• _Task description_
List everything that the author of the text on persistence as a female quality says effort "equaled" in their mind.

• _Given passage_
Persistence is a female quality
POV: when you realise "feminine leadership" is a lie. Beyond our obsession for quantum leaps, energetics hacks and an addiction to the Void - there is the real creative process.
I fell for it.
Can you blame me?
I watched 2 parents work tirelessly my whole life for… financial stress in their late 50’s and one holiday a year during my childhood.
Working hard did not add up to much, in my mind.
My association with effort was that it equaled disappointment, frustration, illness or injury, depression, betrayal, loss and wasted time.
I’ll steer clear of all of those, thanks, and take one order of effortlessness, with a side of pleasure and oh, a tall glass of optimistic escapism!
I didn’t want what the world was offering. Pay that could barely cover the bills, in exchange for working most of your time? Physically ill at the thought.
I hated going to work. I hated having to be somewhere at a certain time, hated teachers telling me what to do, hated the potential humiliation and exhaustion of physical exertion, hated basically anything that held me accountable to… something.
I didn’t grow up playing sports, I was a scrapbooking-illustrating-artsy kinda kid who read adult books from age 7 and if there was anything athletic you best bet there was zero competitive component because eeeeekkkkk… it was just me on the trampoline, or just me playing Sims on the computer, or just me tidying and redecorating my room.
I was academic for sure, but it didn’t feel good to get an award in front of a crowd or “try” for anything more.
“You got in to the Australian choir!”… I stopped singing.
“I bought you an expensive tennis racket!”… I quit tennis that day.
“You’re good enough to do dance comps!”… I gave up jazz then and there.
As soon as there was skin in the game for achievement, I bailed.
I was the opposite of what they call “high achieving” (and tbh, I’m kinda jealous of those people! Those people get. shit. DONE!)
I preferred to slink away into the hidden worlds of The Magic Faraway Tree or skate around the cruise ship on Tony Hawk 4, just for the view and fantasy of being anywhere but… here.
If all that sounds depressing, it’s because it is.
Creative energy that is not used gets STUCK.
It’s what so many of us call “an off season” or “not feeling it” or if you play in the new agey spaces that I do “the void”
For me, it’s not about whether or not you have a clear dream.
Most women seeking clarity can riff off EXACTLY what they see in their secret visions with high-def detail.
They don’t need clarity — they need EXECUTION.
That energy that feels stifled, confused or stagnant?
Needs MOVEMENT.
To be carried out into a plan of motion.
“Motion is lotion” is one of my Mums catch phrases, and it applies here… (though when she says it, it’s about moving our bodies so we don’t get old and dry before our time).

• _Extracted entries_
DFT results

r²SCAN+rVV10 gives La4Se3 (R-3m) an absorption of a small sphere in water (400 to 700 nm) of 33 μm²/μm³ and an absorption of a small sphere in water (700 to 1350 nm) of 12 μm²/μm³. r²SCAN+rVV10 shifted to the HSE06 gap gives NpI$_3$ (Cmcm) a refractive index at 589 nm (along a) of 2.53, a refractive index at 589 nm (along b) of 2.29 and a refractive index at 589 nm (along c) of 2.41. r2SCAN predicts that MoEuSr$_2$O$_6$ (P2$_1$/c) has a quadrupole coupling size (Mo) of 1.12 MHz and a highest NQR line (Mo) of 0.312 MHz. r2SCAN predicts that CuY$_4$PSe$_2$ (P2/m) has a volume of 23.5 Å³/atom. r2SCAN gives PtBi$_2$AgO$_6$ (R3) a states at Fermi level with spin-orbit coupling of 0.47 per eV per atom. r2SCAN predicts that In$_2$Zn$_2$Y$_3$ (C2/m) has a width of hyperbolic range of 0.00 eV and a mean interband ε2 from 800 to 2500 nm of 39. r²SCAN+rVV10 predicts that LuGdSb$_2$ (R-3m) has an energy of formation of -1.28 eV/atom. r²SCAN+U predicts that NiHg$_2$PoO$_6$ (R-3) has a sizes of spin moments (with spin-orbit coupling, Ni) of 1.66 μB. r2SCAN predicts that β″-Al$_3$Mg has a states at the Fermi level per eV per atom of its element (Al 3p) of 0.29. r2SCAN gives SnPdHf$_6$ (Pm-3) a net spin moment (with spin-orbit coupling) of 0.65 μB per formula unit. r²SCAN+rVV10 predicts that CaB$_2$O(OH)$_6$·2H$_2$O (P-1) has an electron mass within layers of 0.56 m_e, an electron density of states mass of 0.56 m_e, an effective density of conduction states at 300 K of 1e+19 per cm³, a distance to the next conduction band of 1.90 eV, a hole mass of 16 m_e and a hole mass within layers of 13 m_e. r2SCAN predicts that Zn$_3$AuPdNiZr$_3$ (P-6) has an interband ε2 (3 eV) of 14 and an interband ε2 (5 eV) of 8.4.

---

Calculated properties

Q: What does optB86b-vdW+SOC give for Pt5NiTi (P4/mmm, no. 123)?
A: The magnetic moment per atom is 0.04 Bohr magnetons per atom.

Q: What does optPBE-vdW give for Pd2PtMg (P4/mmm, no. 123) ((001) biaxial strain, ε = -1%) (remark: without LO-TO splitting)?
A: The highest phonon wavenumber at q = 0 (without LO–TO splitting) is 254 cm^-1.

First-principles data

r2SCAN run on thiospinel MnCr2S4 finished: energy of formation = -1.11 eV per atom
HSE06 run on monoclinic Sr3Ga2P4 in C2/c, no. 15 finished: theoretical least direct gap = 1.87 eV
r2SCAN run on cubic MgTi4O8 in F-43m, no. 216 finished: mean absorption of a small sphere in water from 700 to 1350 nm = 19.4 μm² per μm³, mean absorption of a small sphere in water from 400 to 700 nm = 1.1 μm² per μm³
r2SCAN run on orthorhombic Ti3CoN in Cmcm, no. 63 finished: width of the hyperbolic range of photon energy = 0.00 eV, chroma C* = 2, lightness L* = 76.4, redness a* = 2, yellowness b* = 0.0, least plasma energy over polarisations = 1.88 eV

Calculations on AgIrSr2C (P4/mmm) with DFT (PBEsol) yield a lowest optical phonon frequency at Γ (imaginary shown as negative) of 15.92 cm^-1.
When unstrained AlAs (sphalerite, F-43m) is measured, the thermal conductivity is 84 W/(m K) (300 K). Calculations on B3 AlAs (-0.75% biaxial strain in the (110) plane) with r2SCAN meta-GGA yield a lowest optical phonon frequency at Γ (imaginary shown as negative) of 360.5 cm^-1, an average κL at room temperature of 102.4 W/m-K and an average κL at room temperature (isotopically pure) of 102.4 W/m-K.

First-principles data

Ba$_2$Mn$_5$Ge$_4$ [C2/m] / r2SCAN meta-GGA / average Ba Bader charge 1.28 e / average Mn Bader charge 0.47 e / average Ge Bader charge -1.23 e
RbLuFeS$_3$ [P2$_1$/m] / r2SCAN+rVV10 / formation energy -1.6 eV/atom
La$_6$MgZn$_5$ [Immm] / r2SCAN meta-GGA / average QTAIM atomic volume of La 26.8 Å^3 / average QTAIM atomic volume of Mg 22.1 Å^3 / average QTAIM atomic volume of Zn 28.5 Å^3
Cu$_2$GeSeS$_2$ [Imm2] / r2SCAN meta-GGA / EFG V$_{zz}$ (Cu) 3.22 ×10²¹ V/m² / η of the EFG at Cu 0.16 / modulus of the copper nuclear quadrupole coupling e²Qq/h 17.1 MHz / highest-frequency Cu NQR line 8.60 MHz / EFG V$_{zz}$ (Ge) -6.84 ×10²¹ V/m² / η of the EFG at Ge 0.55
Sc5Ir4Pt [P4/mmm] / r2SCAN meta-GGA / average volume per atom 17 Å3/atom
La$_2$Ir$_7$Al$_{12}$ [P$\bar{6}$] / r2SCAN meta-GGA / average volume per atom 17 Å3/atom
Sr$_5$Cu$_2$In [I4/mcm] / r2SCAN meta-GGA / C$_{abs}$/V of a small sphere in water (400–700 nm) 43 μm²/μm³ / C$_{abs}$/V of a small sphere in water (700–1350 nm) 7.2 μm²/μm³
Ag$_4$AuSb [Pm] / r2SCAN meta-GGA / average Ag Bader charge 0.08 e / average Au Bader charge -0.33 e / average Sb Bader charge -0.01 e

• _Result_
- Disappointment
- Frustration
- Illness or injury
- Depression
- Betrayal
- Loss
- Wasted time